The syntax of the two languages are at near opposite poles of design. Scheme programs can be easily dissected by counting parentheses whereas Caml programs require considerable knowledge of precedence of keywords. After a week Caml is easy to read.
The deeper differences are the attitudes towards type. In Scheme the primitive types are the atomic types, (number, character, string, bool, symbol), and the constructs, (pair, vector, procedure). The structures that typical Scheme programs use emerge only in the mind of the programmer, and as the Scheme program runs. By contrast a Caml compiler will not let the program out the gate until it has formed a satisfactory theory of the type that each expression of the program will assume as it runs. Caml has an explicit notion of type and type expressions that are included in some Caml programs. The Caml type notion is more restrictive than some Scheme programs practice but I have not found any important limitations yet.

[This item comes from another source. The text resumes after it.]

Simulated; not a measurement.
{"formula": "MgFe2PdO6", "space_group": "R3", "property": "lattice thermal conductivity", "of": {"temperature_K": 300}, "method": {"name": "the phonons' Boltzmann equation with three-phonon, four-phonon and isotope scattering but none by spins, and wave-like tunnelling between branches, on forces from r²SCAN+U", "program": "The DFT code, phono3py 4.13 and FourPhonon 1.3, with our own scripts for the force constants", "known_error": "In our test of r²SCAN near 300 K on 44 crystals that are bonded in three dimensions, it lay typically 13% above single crystals' measured values and 50% above polycrystals', and one in ten was off by a factor of 2. None of those was a metal or a magnet, or held hydrogen."}, "notes": ["The conductivity is a mean over directions, for the perfect lattice as it is at 0 K, whether or not that survives to this temperature.", "The force constants were fitted to the forces in 70 randomly displaced supercells, with Born charges found by perturbation theory with PBEsol+U, on the crystal as relaxed in that, with a U of 3.5 eV on Fe.", "The forces are those of the antiferromagnetic state that was calculated, at 0 K. Heat that the spins carry is left out, and so is their scattering of phonons. That scattering would lower the lattice's part, above all where the spins are disordered. In our test at 300 K, MnF₂, MnO and MnTe, and NiO and Fe₂O₃ with a U, came out at 0.7 to 1.4 times their measured conductivities, but Cr₂O₃ at 3.4 times.", "The strongest bonds set the cubic forces' share, which says little of a loosely held atom.", "The carriers' medians are weighted by the heat that each mode carries, and that of the free path needn't be the product of the other two. These medians follow whichever modes still carry the heat, so more scattering can raise them.", "Branches are counted from the lowest at each wavevector.", "The phonons' mesh has 1,089 wavevectors, and a listed mode's share of the heat is that of all its equivalent wavevectors together. The modes nearest Γ also stand for the longer waves that the mesh misses, so their shares, and those of the lowest frequencies, depend on the mesh.", "Tunnelling between branches is in the conductivity, and is left out of the shares of the heat and of the medians.", "The crystal is taken as perfectly ordered, and any mixing of its elements on one kind of site, as in a solid solution, would usually lower the conductivity, and greatly if their masses differ widely.", "An element's sites are numbered in the order in which the structure lists them.", "The heat capacity and the diffusivity too are the vibrations' alone.", "Wavevectors q are in the reciprocal axes of the conventional cell.", "The remaining notes are on the crystal's structure and ground state.", "In our tests on oxides, the gap in r²SCAN with a U missed measured ones by 0.5 eV on average, and was about as often too wide as too narrow.", "r²SCAN+U can choose the wrong magnetic order, or give one to a crystal that really has none."], "values": {"conductivity_W_per_m_K": 14, "conductivity_by_axis_W_per_m_K": {"a": 13, "b": 13, "c": 15}, "isotopically_pure_conductivity_W_per_m_K": 14, "conductivity_in_100_nm_grains_W_per_m_K": 7.5, "conductivity_by_axis_within_one_100_nm_grain_W_per_m_K": {"a": 7.1, "b": 7.1, "c": 8.3}, "frequency_below_which_heat_is_carried_in_100_nm_grains_cm-1": {"50%": 110, "90%": 219}, "percent_of_heat_by_the_lowest_three_branches_in_100_nm_grains": 82, "lattice_thermal_diffusivity_mm2_per_s": 4.6, "isochoric_heat_capacity_MJ_per_m3_K": 3.02, "heat_carriers": {"median_free_path_nm": 68, "median_speed_km_per_s": 3.9, "median_lifetime_ps": 16, "percent_of_heat_capacity_that_carries_half_the_heat": 0.61}, "frequency_below_which_heat_is_carried_cm-1": {"50%": 80, "90%": 165}, "percent_of_heat_by_frequency_cm-1": {"0 to 50": 18, "50 to 75": 25, "75 to 100": 18, "100 to 125": 16, "125 to 150": 10, "150 to 175": 4, "175 to 200": 2, "200 to 225": 2, "225 to 250": 2, "over 250": 3}, "percent_of_heat_by_branch": {"1": 28, "2": 29, "3": 34, "4": 2, "5": 1, "6": 2, "7 to 30": 5}, "modes_that_carry_the_most_heat": [{"branch": 3, "at": "q = (1/11, 0, 0)", "equivalent_wavevectors": 6, "frequency_cm-1": 53, "speed_km_per_s": 7.6, "lifetime_ps": 67, "percent_of_heat": 10.2}, {"branch": 3, "at": "q = (0, 0, 1/3)", "equivalent_wavevectors": 2, "frequency_cm-1": 58, "speed_km_per_s": 7.1, "lifetime_ps": 81, "percent_of_heat": 4.9}, {"branch": 1, "at": "q = (1/11, 0, 1/3)", "equivalent_wavevectors": 6, "frequency_cm-1": 41, "speed_km_per_s": 3.9, "lifetime_ps": 83, "percent_of_heat": 3.4}, {"branch": 1, "at": "q = (0, 1/11, 1/3)", "equivalent_wavevectors": 6, "frequency_cm-1": 41, "speed_km_per_s": 3.9, "lifetime_ps": 80, "percent_of_heat": 3.2}, {"branch": 1, "at": "q = (1/11, 0, 0)", "equivalent_wavevectors": 6, "frequency_cm-1": 26, "speed_km_per_s": 3.8, "lifetime_ps": 80, "percent_of_heat": 3.1}, {"branch": 2, "at": "q = (1/11, 0, 0)", "equivalent_wavevectors": 6, "frequency_cm-1": 30, "speed_km_per_s": 4.3, "lifetime_ps": 53, "percent_of_heat": 2.6}, {"branch": 3, "at": "q = (1/11, 0, 1/3)", "equivalent_wavevectors": 6, "frequency_cm-1": 80, "speed_km_per_s": 7.3, "lifetime_ps": 18, "percent_of_heat": 2.5}, {"branch": 3, "at": "q = (1/11, 1/11, 0)", "equivalent_wavevectors": 6, "frequency_cm-1": 91, "speed_km_per_s": 7.3, "lifetime_ps": 20, "percent_of_heat": 2.3}], "heat_capacity_weighted_anharmonic_linewidth_percent_of_frequency": 1.3, "cubic_forces_at_classical_thermal_displacements_percent_of_harmonic": 15, "four_phonon_percent_of_heat_carrying_phonons_scattering": 3, "tunnelling_percent_of_conductivity": 2}, "structure": {"cell": {"a": 5.089, "c": 13.796}, "sites": [["Mg", "3a", 0, 0, 0], ["Fe", "3a", 0, 0, 0.2067], ["Fe", "3a", 0, 0, 0.493], ["Pd", "3a", 0, 0, 0.6968], ["O", "9b", 0.03, 0.3561, 0.7712], ["O", "9b", 0.0375, 0.6759, 0.2694]], "relaxed_in": "r²SCAN+U (U = 2.5 eV on Fe)", "starting_structure": "a calculated one, made by putting other elements into a structure from the Materials Project or the Crystallography Open Database and relaxing it with the learned potential PET-OMat"}, "ground_state": {"method": "r²SCAN+U", "program": "dft", "energy_above_hull_meV_per_atom": 34, "magnetic_order": "antiferromagnetic"}, "notes_on_the_results": {"notes": ["The conductivity would be 3% higher without four-phonon scattering, and unchanged in the relaxation-time approximation.", "Our own correction for the longest sound waves, which phono3py's mesh samples poorly, gives 15% of the conductivity.", "The grains' walls are taken to scatter every phonon. The conductivity in grains includes 0.28 W/(m K) of tunnelling, which was calculated again with the walls' scattering added to the modes' widths. The values by axis within one grain include tunnelling.", "By the fitted force constants, the lowest optical mode at Γ is 187 cm⁻¹, moving the atoms mostly along c, with 88% of its kinetic energy on Fe (50% on Fe1 and 38% on Fe2); and the lowest mode of the waves that double the cell, at q = (1/2, 0, 1/2), is 131 cm⁻¹, with 53% of its kinetic energy on Fe (36% on Fe2 and 16% on Fe1), 30% on Pd and 17% on O. A mode can be low because its atoms are heavy, so these shares needn't show which atom is held most loosely.", "A separate calculation of its harmonic spectrum, by frozen waves, found no imaginary mode at its own wavevectors."]}, "run_times": {"this_property": ["Drawing of randomly displaced supercells: 3 s on 4 vCPUs (AMD EPYC).", "r²SCAN+U single point, 74 runs (spin-polarised): from 15 s (60 atoms, 2×2×2 k-mesh) to 1.7 min (100 atoms, 18 k-points) on 16 vCPUs (AMD EPYC), summing to 49 min.", "PBEsol+U single point (20 atoms, 49 k-points, spin-polarised): 9 s on 4 vCPUs (AMD EPYC).", "PBEsol+U single point (20 atoms, 242 k-points, spin-polarised): 12 s on 16 vCPUs (AMD EPYC).", "PBEsol+U relaxation (20 atoms, 49 k-points, spin-polarised, 5 steps): 12 s on 16 vCPUs (AMD EPYC).", "PBEsol+U single point with band energies, 3 runs (20 atoms, 242 k-points, spin-polarised): from 14 s (bands at 15 k-points) to 20 s (bands at 48 k-points) on 16 vCPUs (AMD EPYC), summing to 53 s.", "PBEsol+U DFPT permittivity and Born charges with their ground state (20 atoms, 108 k-points, further k-points of its own for the field's response, spin-polarised): 61 s on 16 vCPUs (AMD EPYC).", "phono3py and FourPhonon, phonon Boltzmann transport with three-phonon scattering and randomly sampled four-phonon processes, after a fit of force constants to given forces (10 atoms, 1,089 three-phonon q-points): 4.5 min on 16 vCPUs (AMD EPYC).", "Together these used 15 vCPU-hours."]}}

Caml provides more primitive types where Scheme’s primitive types can each serve more styles. For instance my division algebra code uses a heterogeneous list to package the elements of an algebra. The emergent type of such a list is both the input and output of the Scheme function G. Scheme’s apply function conveniently binds a list of values to a list of names, making this hack convenient. Caml insists that lists be of uniform type but provides the module construct that suits the Caml version very well. Both languages allow redefinitions of familiar arithmetic operators and I exploit this. It is, after all, what algebras are about.
Here is a program that cannot be directly adapted to Caml. The pattern of the Scheme code
(let tst ((a reals)(names (list "reals" "complexes" "quaternions" "octonions" "sedenions" "32nions"))) (if (null? names) '() (cons (testAlg (car names) a) (tst (G a) (cdr names)))))excerpted from here, generates types dynamically—once per recursion of tst. This does not fit in the Caml module construct. It is not important in the case at hand because there were only a few iterations of interest. The Caml version conveniently produced the 5 types at compile time.
My program to do some combinatorial topology has no type expressions in it although it has some moderately complex types. The blue text below the program fragments shows the types inferred by the compiler. Most small changes to the code, even respecting syntax rules, will cause the compiler to find type misfits.
I have not found a careful description of Caml types but bouts with the Caml compiler teaches a great deal. The Caml tuple type constructor makes a type with some definite number of members, each of some definite type, and expressions of this type may be written (a, b, c, ...) where each of the sub expressions must be of the agreed type.